Problem requirements — According to the pull request on the pandas udf error message, how was the patch tested?

Document section —
[SPARK-49477][PYTHON] Improve pandas udf invalid return type error message
### What changes were proposed in this pull request?
This PR improves the error message when the specified return type of a pandas udf mismatch the actual return type.
### Why are the changes needed?
To improve the error message.
Before this PR:
`pyspark.errors.exceptions.base.PySparkValueError: A field of type StructType expects a pandas.DataFrame, but got: <class 'pandas.core.series.Series'>`
After this PR:
`pyspark.errors.exceptions.base.PySparkValueError: Invalid return type. Please make sure that the UDF returns a pandas.DataFrame when the specified return type is StructType.`
### Does this PR introduce _any_ user-facing change?
No
### How was this patch tested?
New unit test
### Was this patch authored or co-authored using generative AI tooling?
No
Closes #47942 from allisonwang-db/spark-49477-pandas-udf-err-msg.
Authored-by: allisonwang-db <allison.wang@databricks.com>
Signed-off-by: Hyukjin Kwon <gurwls223@apache.org>
diff --git a/python/pyspark/sql/pandas/serializers.py b/python/pyspark/sql/pandas/serializers.py
index 6203d4d..0762268 100644
--- a/python/pyspark/sql/pandas/serializers.py
+++ b/python/pyspark/sql/pandas/serializers.py
@@ -510,8 +510,8 @@
# If it returns a pd.Series, it should throw an error.
if not isinstance(s, pd.DataFrame):
raise PySparkValueError(
- "A field of type StructType expects a pandas.DataFrame, "
- "but got: %s" % str(type(s))
+ "Invalid return type. Please make sure that the UDF returns a "
+ "pandas.DataFrame when the specified return type is StructType."
)
arrs.append(self._create_struct_array(s, t))
else:
diff --git a/python/pyspark/sql/tests/pandas/test_pandas_udf.py b/python/pyspark/sql/tests/pandas/test_pandas_udf.py
index 6720dfc..228fc30 100644
--- a/python/pyspark/sql/tests/pandas/test_pandas_udf.py
+++ b/python/pyspark/sql/tests/pandas/test_pandas_udf.py
@@ -339,6 +339,19 @@
self.assertEqual(df.schema[0].dataType.simpleString(), "interval day to second")
self.assertEqual(df.first()[0], datetime.timedelta(microseconds=123))
+ def test_pandas_udf_return_type_error(self):
+ import pandas as pd
+
+ @pandas_udf("s string")
+ def upper(s: pd.Series) -> pd.Series:
+ return s.str.upper()
+
+ df = self.spark.createDataFrame([("a",)], schema="s string")
+
+ self.assertRaisesRegex(
+ PythonException, "Invalid return type", df.select(upper("s")).collect
+ )
+
class PandasUDFTests(PandasUDFTestsMixin, ReusedSQLTestCase):
pass

Recorded data —
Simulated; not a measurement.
{"formula": "NaVH3BP2O10", "space_group": "C2/c", "property": "a calculation that gave no result", "of": {"calculation": "magnetocrystalline anisotropy", "settings": {"functional": "r2SCAN", "self-consistent": false}}, "method": {"name": "magnetocrystalline anisotropy, for the crystal as relaxed in r²SCAN+U (U = 1 eV on V)", "program": "dft"}, "notes": ["The remaining notes are on the crystal's structure and ground state.", "In our tests on oxides, the gap in r²SCAN with a U missed measured ones by 0.5 eV on average, and was about as often too wide as too narrow.", "r²SCAN+U can choose the wrong magnetic order, or give one to a crystal that really has none."], "structure": {"cell": {"a": 10.396, "b": 8.25, "c": 9.13, "beta": 116.09}, "sites": [["Na", "4e", 0, 0.1338, 0.25], ["V", "4c", 0.25, 0.25, 0], ["H", "4d", 0.25, 0.25, 0.5], ["H", "8f", -0.0146, 0.3251, 0.9233], ["B", "4e", 0, 0.5263, 0.25], ["P", "8f", 0.2217, 0.0687, 0.6758], ["O", "8f", 0.0588, 0.3759, 0.8998], ["O", "8f", 0.1122, 0.4182, 0.2511], ["O", "8f", 0.1613, 0.197, 0.5386], ["O", "8f", 0.171, 0.102, 0.1115], ["O", "8f", 0.1721, 0.1047, 0.8063]], "relaxed_in": "r²SCAN+U (U = 1 eV on V)", "starting_structure": "a measured one from the Crystallography Open Database"}, "ground_state": {"method": "r²SCAN+U", "program": "dft", "energy_above_hull_meV_per_atom": 0, "magnetic_order": "antiferromagnetic"}, "notes_on_the_results": {"notes": ["The anisotropy is not settled, since second variation comes out unstable, and self-consistent runs alone aren't made for an order of so low a symmetry. The finest k-mesh has 32 points, with a smearing of 0.05 eV. An unstable response may be the method's fault, or the calculated collinear order may be no minimum."]}, "run_times": {"this_calculation": ["r²SCAN single point with force-theorem magnetic anisotropy, stopped by an error, 3 runs (36 atoms, 32 k-points, spin-polarised): 62 s to 2.1 min each on 16 vCPUs (AMD EPYC), summing to 4.7 min.", "r²SCAN single point (36 atoms, 32 k-points, spin-polarised): 39 s on 16 vCPUs (AMD EPYC).", "pymatgen, Ewald sums of magnetic dipoles: 2 s on 4 vCPUs (AMD EPYC).", "Together these used 85 vCPU-minutes."]}}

2.062201, 1.142148], [2.902894, 9.627321, 26.758607], [2.258289, 4.636515, 1.162914], [4.319976, 12.07196, 26.746905], [3.718374, 7.161323, 1.108173], [4.392339, 7.030805, 26.791463], [3.740224, 2.053416, 1.126973], [5.880728, 9.532509, 26.819447], [5.162162, 4.62176, 1.12763], [7.273537, 12.115001, 26.844837], [6.637688, 7.154953, 1.129358], [2.229485, 7.996051, 3.471875], [8.049448, 9.699859, 5.781411], [2.257494, 2.892366, 3.511035], [0.814927, 2.032693, 5.79488], [3.748758, 5.497254, 3.510736], [2.251948, 4.626299, 5.693552], [5.185536, 8.02152, 3.487919], [3.680526, 7.251485, 5.758625], [5.172484, 2.960888, 3.486438], [5.26783, 9.703182, 5.784504], [6.673953, 5.458578, 3.471644], [5.215322, 4.692939, 5.79753], [8.085323, 8.028571, 3.506024], [6.611315, 7.107611, 5.760192], [1.125428, 5.940674, 19.805285], [6.81969, 8.303778, 17.529218], [3.912618, 5.00917, 19.864951], [2.223173, 4.671078, 17.536238], [0.811147, 8.91625, 19.772245], [6.409139, 11.293057, 17.536515], [3.408536, 7.872285, 19.818198], [1.757289, 7.56387, 17.508283], [6.11428, 6.72423, 19.770197], [4.478293, 6.529297, 17.495016], [3.002084, 10.825047, 19.903368], [-0.079044, 2.877209, 17.528513], [5.751091, 9.694236, 19.699664], [4.037067, 9.416674, 17.545505], [1.160189, 6.001374, 15.164466], [6.809851, 8.320087, 12.870675], [3.86841, 4.933992, 15.165336], [2.198953, 4.683745, 12.842061], [8.073552, 11.462876, 15.164145], [6.393694, 11.212878, 12.87486], [3.452708, 7.844175, 15.169969], [1.784014, 7.583994, 12.859569], [6.17638, 6.735964, 15.170431], [4.516337, 6.494244, 12.856226], [1.576272, 3.11979, 15.174162], [-0.10322, 2.866358, 12.86974], [5.762992, 9.65269, 15.191289], [4.087765, 9.400763, 12.871255], [1.134346, 6.041944, 10.488334], [6.810471, 8.368577, 8.19715], [3.916763, 4.917151, 10.490776], [2.202961, 4.676085, 8.304952], [8.079194, 11.456231, 10.509138], [4.950136, 3.502165, 8.244662], [3.473058, 7.797104, 10.521316], [1.851981, 7.640168, 8.221863], [6.207504, 6.756293, 10.520469], [4.577429, 6.452827, 8.211929], [1.558552, 3.071418, 10.49459], [7.164342, 5.418849, 8.221792], [5.743106, 9.636167, 10.530606], [4.035571, 9.359876, 8.217223]]}}, {"cell": "Σ7(0001) twist boundary with one Be", "site": "in place of one Ti, 0.0 Å from site 7, with like sites only 2.84 Å apart, 12 neighbours at 2.75–2.91 Å and the next at 4.13", "energy_from_the_grain_eV": -0.017, "k_mesh": [5, 5, 1], "energy_eV": -207953.03498298777, "stress_GPa": [[1.0208, 0.0059, 0.0654], [0.0059, 1.0328, 0.0164], [0.0654, 0.0164, 0.6818]], "total_site_moment_bohr_magnetons": 0.0, "start_made_by": "relaxation in the learned potential PET-MAD", "start_angstrom": {"symbols": ["Ti", "Ti", "Ti", "Ti", "Ti", "Ti", "Ti", "Ti", "Ti", "Ti", "Ti", "Ti", "Ti", "Ti", "Ti", "Ti", "Be", "Ti", "Ti", "Ti", "Ti", "Ti", "Ti", "Ti", "Ti", "Ti", "Ti", "Ti", "Ti", "Ti", "Ti", "Ti", "Ti", "Ti", "Ti", "Ti", "Ti", "Ti", "Ti", "Ti", "Ti", "Ti", "Ti", "Ti", "Ti", "Ti", "Ti", "Ti", "Ti", "Ti", "Ti", "Ti", "Ti", "Ti", "Ti", "Ti", "Ti", "Ti", "Ti", "Ti", "Ti", "Ti", "Ti", "Ti", "Ti", "Ti", "Ti", "Ti", "Ti", "Ti", "Ti", "Ti", "Ti", "Ti", "Ti", "Ti", "Ti", "Ti", "Ti", "Ti", "Ti", "Ti",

Exercise answer — New unit test